# Required work:
List every time of day that appears in the Kafka rebalancing thread, in order of appearance and in the form given there, leaving out dates and time zone offsets.

# Source passage:
····················

Re: Kafka rebalancing causes Zookeeper to fail

Ahmed H. Wed, 22 Jan 2014 08:40:26 -0800

Hello,

I looked at that, not sure if it is applicable or not at this point. We
used to have frequent rebalances, but that issue was mitigated by
increasing the zktimeout on the consumer side. With that said, it may still
be a problem. I have't collected any metrics concerning rebalances in a
while. I will certainly take a look at our current GC settings. What are
typical settings that we should have for GC (I am not sure of what exactly
I'm looking for)?


As for downgrading the Zookeeper version, would there be any major loss of
functionality? Version 3.4.5 is currently stable, so I am unsure of how it
would help. I can try it and let it soak for a while to see if it helps or
not. The problem is we have many components that tie into Zookeeper and I'm
worried that downgrading may break some of our API calls to it.

Is there a good way of trying to narrow this problem down further?

Thanks again


On Wed, Jan 22, 2014 at 10:15 AM, Jun Rao <jun...@gmail.com> wrote:

> Not sure how stable ZK 3.4.5 is. Could you try 3.3.4? Also, see if
>
> https://cwiki.apache.org/confluence/display/KAFKA/FAQ#FAQ-Whyaretheremanyrebalancesinmyconsumerlog
> ?
> is applicable.
>
> Thanks,
>
> Jun
>
>
> On Wed, Jan 22, 2014 at 6:24 AM, Ahmed H. <ahmed.ham...@gmail.com> wrote:
>
> > I have a basic Zookeeper/Kafka setup. I am still on Kafka 0.8 beta 1, and
> > Zookeeper 3.4.5. The activity on this machine isn't massive...I would say
> > the Kafka queues get a consistent 1 message every 2-3 seconds, as well as
> > occasional spikes, but still nothing large enough to push the limits.
> Both
> > Kafka and Zookeeper are running on the same machine.
> >
> > Occasionally, a rebalance is triggered, which causes our Kafka clients to
> > try reconnecting several times, but it ultimately fails with the
> following
> > error:
> >
> >
> > 04:56:10,020 INFO  [kafka.consumer.ZookeeperConsumerConnector]
> > (alarms.topology.updates_<host>-1383643783747-c7775701_watcher_executor)

····················

# Supplied entries:

Properties predicted by machine learning for real and hypothetical materials.

ML-r²SCAN+rVV10 run on HfAlON glass (24.1 at.% Hf, 12.4 at.% Al, 56.5 at.% O and 7 at.% N) (remark: a learned potential made the glass) finished: energy of formation from the elements = -3.33 eV per atom
ML-r²SCAN on a learned potential's paths run on Mg3Ni8Cu in R-3m, Ni migration by the vacancy mechanism, path: the easiest finished: Em = 1.07 eV
ML-HSE06 run on IrNbO3N in P21/c (remark: without LO-TO splitting) finished: highest optical phonon frequency at Γ = 904 1/cm
ML-r²SCAN with hybrid band edges run on a-Hf₀.₆La₀.₄O₁.₈ gate dielectric on InP (remark: a learned potential made the glass; this method failed a lab check) finished: conduction band offset (Hf₀.₆La₀.₄O₁.₈ relative to InP) = 2.65 eV
ML-r²SCAN+rVV10 with HSE06 band edges run on Li2S in Fm-3m, Li vacancy, in the growth that favours it most (remark: further charges may be stable) finished: defect formation energy at mid-gap = 0.09 eV
ML-r²SCAN+rVV10 run on Pm-3m MgAu(100) on P3121 Te(10-10) (remark: this method failed a lab check) finished: ideal work of separation (W_sep) = 1.42 J/m2
ML-r²SCAN with HSE06 band edges run on V₃Pd/SiGe(001) Schottky junction (remark: this method failed a lab check) finished: electron barrier height = 0.63 eV
ML-r²SCAN+rVV10 run on Ir(100)/CuBS₂(110) (remark: this method failed a lab check) finished: ideal work of separation (W_sep) = 2.37 J/m2
ML-r²SCAN with HSE06 band edges run on TiPt₃/Si(001) Schottky junction, with Ga segregated at the interface (remark: this method failed a lab check) finished: electron barrier height = 0.64 eV
ML-r2SCAN run on La9Ga6Si3Ni3Ge4B2 in P1 finished: bulk modulus B = 78 GPa
ML-HSE06 run on Ba₂Y₂O₅ in P3̄m1, no. 164 finished: predicted band gap = 4.32 eV
ML-r²SCAN+rVV10 run on CoSi₂(111)/1L-Bi₂Te₃ contact finished: ideal work of separation (unrelaxed) = 0.63 J/m2
ML-r2SCAN run on Ce₂(CN₂)₃ in C2/m, no. 12 finished: predicted band gap = 0.42 eV
ML-r2SCAN run on MnCrCoNi₆Ge₄ in P4mm, no. 99 finished: E_f = -0.18 eV per atom
ML-HSE06+D3 run on LiTlNpS₃ in P4̄, no. 81 finished: E_f = -1.36 eV per atom
ML-r2SCAN run on Cd2HgSeO2 in Cc (remark: without LO-TO splitting) finished: highest optical phonon frequency at Γ = 484 1/cm
ML-r²SCAN+rVV10 run on MgCa₂Se₃ in Pna2₁, no. 33 finished: predicted band gap = 3.07 eV
ML-r²SCAN with HSE06's shift run on amorphous Hf45Al26Zr16Sr13 oxynitride with 22% N (remark: a learned potential made the glass; this method failed a lab check) finished: predicted Tauc bandgap Eg = 3.94 eV
ML-r2SCAN run on Y₂TaO₅ in P1, no. 1 finished: isotropic average of the lattice thermal conductivity tensor at 300 K without isotopic disorder (phonon Boltzmann equation, r2SCAN meta-GGA) = 4.8 W/mK
ML-r²SCANh run on Sc2Al25In7SbN35 in Cm finished: E_f = -1.22 eV per atom
ML-HSE06 run on MgBe3Se4S4O12 in P-1 finished: E_f = -1.45 eV per atom
ML-HSEsol run on Rb₂AsCl₅ in P2₁/c, no. 14 finished: E_f = -1.51 eV per atom
ML-r²SCAN+U run on Cu₂Mn₃Ni(GeO₄)₆ in P1, no. 1 finished: electron effective mass = 11.9 m_e
ML-HSE06 run on Cu₄Fe₆O₁₂(SeO₄) in C2/m, no. 12 finished: predicted band gap = 2.75 eV
ML-r²SCAN+rVV10 run on (100) Ba₂CuO₃ surface in C2/c, no. 15 finished: specific surface energy = 0.68 J/m2
ML-r²SCAN+rVV10 run on HfCaON glass (23 at.% Hf, 18.8 at.% Ca, 45.5 at.% O and 12.8 at.% N) (remark: a learned potential made the glass) finished: energy of formation from the elements = -3.07 eV per atom
ML-r²SCAN+rVV10 run on NdSb(100)/ferroelectric orthorhombic HfO₂(100) (remark: this method failed a lab check) finished: ideal work of separation (W_sep) = 1.00 J/m2
ML-r²SCAN+rVV10 with HSE06 band edges run on monolayer BiOCl on Pt(111) (remark: this method failed a lab check) finished: electron barrier height = 0.49 eV
ML-r²SCAN, quasi-harmonic to first order run on Li₆CdO₄ in P6₃mc, no. 186 finished: mean linear thermal expansion coefficient at 300 K from r2SCAN = 17.6 ppm/°C
ML-HSE06 run on KNaW2O6 in P4/mmm finished: predicted band gap = 0.00 eV
ML-r²SCAN with HSE06 band edges run on K₂Ba(H₂P₂S₇)₂·2H₂O in P1̄, no. 2, lithium substituting for barium (Li_{Ba}) (remark: further charges may be stable) finished: (0/-1) charge transition level above the VBM = 1.26 eV
ML-r²SCAN+rVV10 with HSE06 band edges run on Al₄As₃P in Pmm2, no. 25, phosphorus-site vacancy (V_{P}), in the growth regime where the defect forms most readily (remark: further charges may be stable) finished: defect formation energy at mid-gap = 2.83 eV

Values estimated by a neural network for real and hypothetical materials (not calculations)

With ML-r2SCAN+U, we obtain for orthorhombic Fe2BaO4 in No. 36 a mean linear thermal expansion at 300 K of 9.0 ppm/K.

Calculations on a NbSn2 contact to Si (110) with ML-r2SCAN with HSE06 band edges (remark: this method failed a lab check) yield an electron barrier of 0.50 eV.

With ML-r2SCAN, we obtain for hexagonal IrB in No. 194 a bulk modulus of 327 GPa.

Calculations on the PbGe0.75Ti0.25O3/PbZrO3 heterojunction grown on BiAl0.25Sc0.75O3(001) with an ML model of a dielectric-dependent hybrid + spin-orbit coupling (remark: this method failed a lab check) yield a hole barrier from the first layer into the second of -0.07 eV.

With ML-HSE06, we obtain for tetragonal Ce3Si6C11 in No. 100 a predicted band gap of 0.26 eV.

With ML-r2SCAN+rVV10, we obtain for a film of TiSb2 (101) [I4/mcm] on LaOS (111) [Cmce] (remark: this method failed a lab check) a work of separation of 1.04 J/m².

Calculations on orthorhombic AgCuCs2PoTe4 in No. 19 with ML-r2SCAN+rVV10 yield a predicted band gap of 0.61 eV.

Calculations on monoclinic La2HPO2 in No. 8 (at 300 K) with ML-r2SCAN yield an isotopically pure lattice thermal conductivity of 5.9 W/(m K).

With ML-r2SCAN, we obtain for a neutral Al vacancy in orthorhombic AlAg3 in No. 59 (Al-rich) a formation energy of 1.01 eV.

Calculations on monoclinic W3TeS5 in No. 8 with ML-r2SCAN yield an electronic permittivity of 11.4.

With ML-r2SCAN+rVV10, we obtain for monoclinic Ba6SbAs2I3 in No. 12 a predicted band gap of 1.29 eV.

Calculations on Sr3CaSn8Rh4 in Cmcm with ML-r2SCAN yield a shear modulus of 32.1 GPa.

Calculations on monoclinic SnLaCsSe3 in No. 11 with ML-r2SCAN+rVV10 yield a formation energy of -1.53 eV per atom.

With ML-r2SCAN, we obtain for rhombohedral Au4Sc3Y in No. 166 a bulk modulus of 105 GPa.

With ML-r2SCAN+rVV10, we obtain for tetragonal ZnRh5Sc2B2 in No. 127 a formation energy of -0.87 eV per atom.

With ML-r2SCAN on a learned potential's paths, we obtain for P diffusing interstitially in orthorhombic Zr3Ta7PW8 in No. 62 (path: the easiest) a migration barrier of 1.73 eV.

With ML-r2SCAN+rVV10, we obtain for cubic K2SiF6 in No. 225 a bulk modulus of 28.7 GPa.

Calculations on a ZrNi2Ga contact to 4H-SiC (0001) with ML-r2SCAN yield an interface energy of 1.39 J/m².

Calculations on hexagonal OsRb2O3 in No. 176 with ML-r2SCAN yield a static dielectric constant of 6.30.

With ML-r2SCAN+rVV10, we obtain for amorphous In6Ge5Te89 (remark: a learned potential made the glass) a Young's modulus of 20.0 GPa.

Calculations on amorphous As5Sb12Se19Te64 with ML-HSE06 (remark: a learned potential made the glass) yield a predicted gap without tail states of 1.21 eV.

Calculations on the interface between Co (0001) and Cu2O (111) with ML-r2SCAN+rVV10 with HSE06 band edges yield an electron barrier of 0.94 eV.

With ML-HSE06 + spin-orbit coupling, we obtain for the In0.375Al0.4375Ga0.1875As/Al0.25In0.75P heterojunction grown on In0.1875Al0.25Ga0.5625As(110) (remark: this method failed a lab check) an electron barrier from the first layer into the second of 0.11 eV.

Calculations on a film of NbSe2 (0001) [P6_3/mmc] on MnSe (100) [Fm-3m] with ML-r2SCAN+rVV10 (remark: this method failed a lab check) yield a work of separation of 0.56 J/m².

Calculations on a dilute solid solution of lanthanum in cubic Ir in No. 225 with ML-r2SCAN yield a heat of solution from its element of 1.77 eV.

Calculations on NbBa16Si7Ge8As32 in P-4 with ML-r2SCAN yield a bulk modulus of 46.2 GPa.

With ML-r2SCAN+rVV10, we obtain for amorphous Al13P7Se80 (remark: a learned potential made the glass) a Young's modulus of 15.9 GPa.

With ML-r2SCAN with hybrid band edges, we obtain for a-Zr0.6Sc0.4O1.8/4H-SiC (remark: a learned potential made the glass; this method failed a lab check) an electron barrier of 0.40 eV.

Calculations on the (100) surface of ScPaSb6Pt9S28 in P21 (from the bulk band edges) with ML-HSE06 yield an ionization potential of 5.83 eV.

Calculations on a film of BN (110) [F-43m] on Ba2SnO4 (001) [I4/mmm] with ML-r2SCAN+rVV10 (remark: this method failed a lab check) yield a work of separation of 0.80 J/m².

With ML-r2SCAN and r2SCAN+rVV10, we obtain for orthorhombic Ta4Ba6SeS16 in No. 69 a static dielectric constant of 25.8.

With ML-r2SCAN, we obtain for trigonal CuNi2Ba2 in No. 147 a resistivity at 300 K of 43.2 μΩ cm.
Surrogate-model predictions (not first-principles results):

Q: What does ML-DFT (r2SCAN) give for the (113̄) facet of C₂H₃BF₄LiN (space group P2₁/c)?
A: The E_vac − E_VBM is 8.2 eV.

Q: What does ML-DFT (r2SCAN) give for the (111̄) facet of B₃Bi₄C₁₂Na₃O₃₀ (space group P2₁/c)?
A: The E_vac − E_VBM is 6.5 eV.

Task: estimate the ML-r²SCAN+rVV10 result for the (112̄1) facet of rubidium perchlorate (space group P6₂22).
Answer: E_vac − E_VBM 7.4 eV

Q: What does ML-DFT (r2SCAN) give for the (11-23) surface of FrSbF6 (space group R-3)?
A: The E_vac − E_VBM is 9.6 eV.

Task: estimate the ML-DFT (r2SCAN) result for the (0001) facet of AcGeO₆Sb (space group P3̄1c).
Answer: E_vac − E_VBM 4.4 eV

Task: estimate the ML-DFT (r2SCAN) result for the (311̄) facet of O₁₉Sr₇W₄ (space group C2/m).
Answer: E_vac − E_VBM 6.3 eV

Task: estimate the ML-r²SCAN+rVV10 result for the (010) facet of AlIn₂PS₃ (space group Cm).
Answer: E_vac − E_VBM 6.1 eV

Task: estimate the ML-DFT (r2SCAN) result for the (010) surface of Cs5SiBiAs2 (space group Pnma).
Answer: E_vac − E_VBM 1.9 eV

Task: estimate the ML-DFT (r2SCAN) result for the (001) facet of CeLiOTe (space group P4/nmm).
Answer: E_vac − E_VBM 3.0 eV

Task: estimate the ML-DFT (r2SCAN) result for the (100) surface of Na2SeO4 (space group Fddd).
Answer: E_vac − E_VBM 7.1 eV

Task: estimate the ML-r²SCAN+U result for the (010) facet of O₇TaVW (space group P1̄).
Answer: E_vac − E_VBM 5.8 eV

Q: What does ML-r²SCAN+rVV10 give for the (120) facet of As₂BeSi (space group Pna2₁)?
A: The E_vac − E_VBM is 5.3 eV.

Q: What does ML-r²SCAN+rVV10 give for the (102) facet of Be₂CuGaSe₄ (space group I4̄2m)?
A: The E_vac − E_VBM is 5.4 eV.

Task: estimate the ML-DFT (r2SCAN) result for the (010) facet of Cl₅LaLi₂ (space group Cmcm).
Answer: E_vac − E_VBM 8.0 eV

Q: What does ML-DFT (r2SCAN) give for the (102) facet of Ag₂AlAsSe₄ (space group I4̄2m)?
A: The E_vac − E_VBM is 5.5 eV.

Task: estimate the ML-DFT (r2SCAN) result for the (101̄1) facet of BaLiN (space group P6₃/mmc).
Answer: E_vac − E_VBM 1.8 eV

Task: estimate the ML-r²SCAN+rVV10 result for the (100) facet of AgBr₄Nd (space group P2/c) (remark: 4f levels left out).
Answer: E_vac − E_VBM 6.8 eV

Q: What does ML-DFT (r2SCAN) give for the (01-15) surface of YInS2 (space group R-3m)?
A: The E_vac − E_VBM is 4.5 eV.

Task: estimate the ML-DFT (r2SCAN) result for the (101) facet of DyHO (space group P4/nmm) (remark: 4f levels left out).
Answer: E_vac − E_VBM 5.5 eV

Q: What does ML-DFT (r2SCAN) give for the (101) facet of MgS₄ScV (space group Imma)?
A: The E_vac − E_VBM is 4.4 eV.

Q: What does ML-DFT (r2SCAN) give for the (010) surface of Ag3Mg2(PO4)3 (space group C2/c)?
A: The E_vac − E_VBM is 6.6 eV.

Task: estimate the ML-DFT (r2SCAN) result for the (001) facet of BiCs₅Sb₂Si (space group Pnma).
Answer: E_vac − E_VBM 2.0 eV

Q: What does ML-DFT (r2SCAN) give for the (112̄1) facet of CrO₄Pd (space group P3̄)?
A: The E_vac − E_VBM is 6.9 eV.

Task: estimate the ML-r²SCAN+rVV10 result for the (100) surface of TiTe4 (space group P4/nbm).
Answer: E_vac − E_VBM 4.7 eV

Q: What does ML-DFT (r2SCAN) give for the (010) facet of digallium trisulfide (space group Cc)?
A: The E_vac − E_VBM is 6.3 eV.

Q: What does ML-DFT-PBEsol give for the (10-14) surface of La2MgGeO6 (space group R-3)?
A: The E_vac − E_VBM is 6.3 eV.

Task: estimate the ML-r²SCAN+U result for the (101) facet of cobalt ferrite (space group Imma).
Answer: E_vac − E_VBM 4.8 eV

Q: What does ML-DFT (r2SCAN) give for the (011̄8) facet of Ca₂GeSe₄Sn (space group R3̄m)?
A: The E_vac − E_VBM is 4.3 eV.

Q: What does ML-r²SCAN+rVV10 give for the (001) surface of C14H24 (space group C2/m)?
A: The E_vac − E_VBM is 4.7 eV.

Task: estimate the ML-r²SCAN+rVV10 result for the (102̄) facet of Rb₄SeTe (space group P2₁/m).
Answer: E_vac − E_VBM 2.9 eV

Task: estimate the ML-r²SCAN+rVV10 result for the (111) facet of As₄Ga₅P (space group P4̄m2).
Answer: E_vac − E_VBM 5.2 eV

Task: estimate the ML-r²SCAN+rVV10 result for the (100) surface of Se2Cl2 (space group Aea2).
Answer: E_vac − E_VBM 6.5 eV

····················

# The completed task:
08:40:26
10:15 AM
6:24 AM
04:56:10,020